Correlations and Fluctuations in p+A and A+A Collisions

July 6 - July 31, 2015


In the last several years a wealth of precision data and new observables probing the collective correlations in nucleus-nucleus (A+A) collisions at RHIC and the LHC have profoundly changed the study of the Quark Gluon Plasma (QGP). The observed correlations provide an extraordinarily detailed test of the hydrodynamic description of heavy-ion collisions, and promise to strongly constrain the transport properties of the QGP. The new observables which probe rare events, mode mixing, flow fluctuations, and higher harmonic flows, are necessarily complex and must be organized and systematically studied in order to realize the full potential of these measurements.
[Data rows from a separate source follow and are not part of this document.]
- ordered Si$_{0.875}$Sn$_{0.125}$ in I$\bar{4}$2m: r2SCAN meta-GGA elastic stiffness constant C$_{33}$ 149.4 GPa, elastic stiffness constant C$_{44}$ 73.24 GPa, Hill-averaged Poisson ratio 0.217, empirical-model Hv 9.227 GPa, longitudinal sound speed in the polycrystalline material 7.479 km/s, speed of sound (shear waves, polycrystal) 4.495 km/s
- RbIn$_{2}$ in Imma: DFT-LDA lowest optical phonon frequency at Γ (imaginary shown as negative) 54.81 1/cm
- β-magnesium pyrovanadate, +1.6% [100] uniaxial strain, lateral dimensions fixed: GGA-PBEsol low-frequency dielectric constant 13.1; vs experiment: unstrained Mg2V2O7 (P-1): static permittivity 10.5 (polycrystal, microwave dielectric measurement)
- SrH$_{2}$CdO$_{2}$Cl$_{2}$ in P3m1: r2SCAN meta-GGA lowest optical phonon frequency at Γ (imaginary shown as negative) 46.69 1/cm
- V2Se in P4/nmm: rVV10 N(E) within ~0.4 eV of E$_{F}$ 0.846 states/eV per atom, maximum zone-centre vibrational frequency of the computational cell 317.7 1/cm
- ordered CoGa$_{0.5}$Al$_{0.5}$ in Fm$\bar{3}$m: r2SCAN meta-GGA calculated energy band gap 0.00 eV
- AuIn4AlSe8 in P-42m: MGGAC calculated minimum direct band gap 1.212 eV
- TaRhCo in P6$_{3}$/mmc: GGA-PBEsol N(E) within ~0.2 eV of E$_{F}$ 0.928 states/eV per atom, Voigt–Reuss–Hill shear modulus 99.04 GPa, Hill-averaged Young's modulus 265.0 GPa, elastic stiffness constant C$_{11}$ 449.8 GPa, elastic stiffness constant C$_{12}$ 229.0 GPa, elastic stiffness constant C$_{13}$ 155.4 GPa
- In$_{3}$Al$_{2}$GaSb$_{6}$ in P31m, (0001) biaxial strain, ε = -0.75%: PBE0-1/3 calculated minimum direct band gap 1.998 eV, E$_{strain}$ 1.329 meV per atom, avg. in-plane stress (+ = tension) -0.907 GPa
- Ge5Si7 in P3m1, on the lattice of Sn5Si7: r2SCAN meta-GGA mean nearest-neighbor separation 2.553 Å, average Ge-site bond length (4 nearest neighbors) 2.575 Å
- MgTiAuAg in F$\bar{4}$3m: HSE06 hybrid DFT N(E) within ~0.2 eV of E$_{F}$ 0.421 states/eV per atom, avg. Fermi velocity v$_{F}$ 5.414 10⁵ m/s
- TiFeCoIn in F$\bar{4}$3m: vdW-DF2 (remark: without LO-TO splitting) maximum zone-center phonon frequency (no LO-TO splitting) 219 1/cm
- BaSnS$_{2}$ in Pm: GGA-PBEsol lowest optical phonon frequency at Γ (imaginary shown as negative) 63.86 1/cm
- Cs$_{2}$AsNO$_{6}$ in Pmm2: SevenNet-l3i5 (machine-learned potential) atomic volume 20.8 A^3/atom
- Ti$_{3}$Rh$_{2}$Ag in P4/mmm: HSE06 hybrid DFT spin polarization near E$_{F}$ 10.22 %, maximum spin magnetic moment on a single atom 1.037 μB
- Ga5P2AsSb2 in R3m: PET-MAD-S 1.6 (machine-learned potential) heat of formation -0.33 eV/atom
- Sr$_{2}$YFeO$_{6}$ in Fm$\bar{3}$m: vdW-DF2 (remark: not the ground state) atomic volume 13.9 A^3/atom
- Nb$_{3}$Ru in Pm$\bar{3}$n: PET-OMAD-S (machine-learned potential) heat of formation -0.19 eV/atom
- RuRhPtAl$_{3}$ in Amm2: r2SCAN meta-GGA heat of formation -1.05 eV/atom
- RuSbAs in Pmn21, on the lattice of NiSbAs: GGA-PBEsol (remark: without LO-TO splitting) maximum zone-center phonon frequency (no LO-TO splitting) 311 1/cm
- marcasite-type ruthenium dinitride, pressurized to 3 GPa: r2SCAN meta-GGA (remark: without LO-TO splitting) maximum zone-center phonon frequency (no LO-TO splitting) 1026 1/cm
- Y$_{2}$IrSi in Amm2: HISS speed of sound (shear waves, polycrystal) 2.269 km/s, Debye temperature from elastic constants 270.5 K
- Ba$_{3}$PtAu$_{2}$P$_{3}$ in R32: DFT-LDA N(E) within ~0.2 eV of E$_{F}$ 0.180 states/eV per atom
- HfZrMoGa in P4mm: GGA-PBEsol heat of formation -0.36 eV/atom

In addition, the observation of very similar correlation patterns in extremely high multiplicity proton nucleus (p+A) events suggests that hydrodynamics may play an important role in very small QCD systems. However, it is unclear whether the hydrodynamic gradient expansion developed for A+A collisions is applicable in such small systems. The p+A events can be used to study limitations of the hydrodynamic approach, and to parameterize the appropriate initial conditions for A+A. The observed long range correlations in high multiplicity p+A are so similar to the A+A results that is difficult to believe that the source of the observed correlations is different in the two colliding systems. Thus, if the gradient expansion does not converge in p+A, then the applicability of hydrodynamics in A+A must be reexamined.

The correlations observed in high multiplicity p+A collisions have also been analyzed within the framework of the Color Glass Condensate (CGC), where these correlations are built into the initial wave functions of the incoming nuclei. The CGC reproduces many of the qualitative features of the measurements. However, the challenge for the CGC is to reproduce the full range of correlation measurements in p+A such as the higher order harmonics and the multiplicity dependence of the observed angular correlations.

To compare the hydrodynamic theory in A+A to the measured correlations, the initial state fluctuations must be inferred from a reasonable microscopic model. The CGC has been used to model the fluctuating hydrodynamic initial conditions, and such hybrid models are remarkably successful in reproducing the higher harmonic flows observed in A+A collisions. It is currently unclear if the full framework of the perturbative saturation is necessary to reproduce the measured correlations, or if these correlations are simply indicative of subnucleonic fluctuations which can be constrained by a few moments measured in p+p and p+A collisions.

The program will focus primarily on understanding the correlations measurements, and improving the theoretical descriptions that make direct contact with these measurements. Approximately one third of the talks should be experimental, and the theoretical talks should directly address the measured data.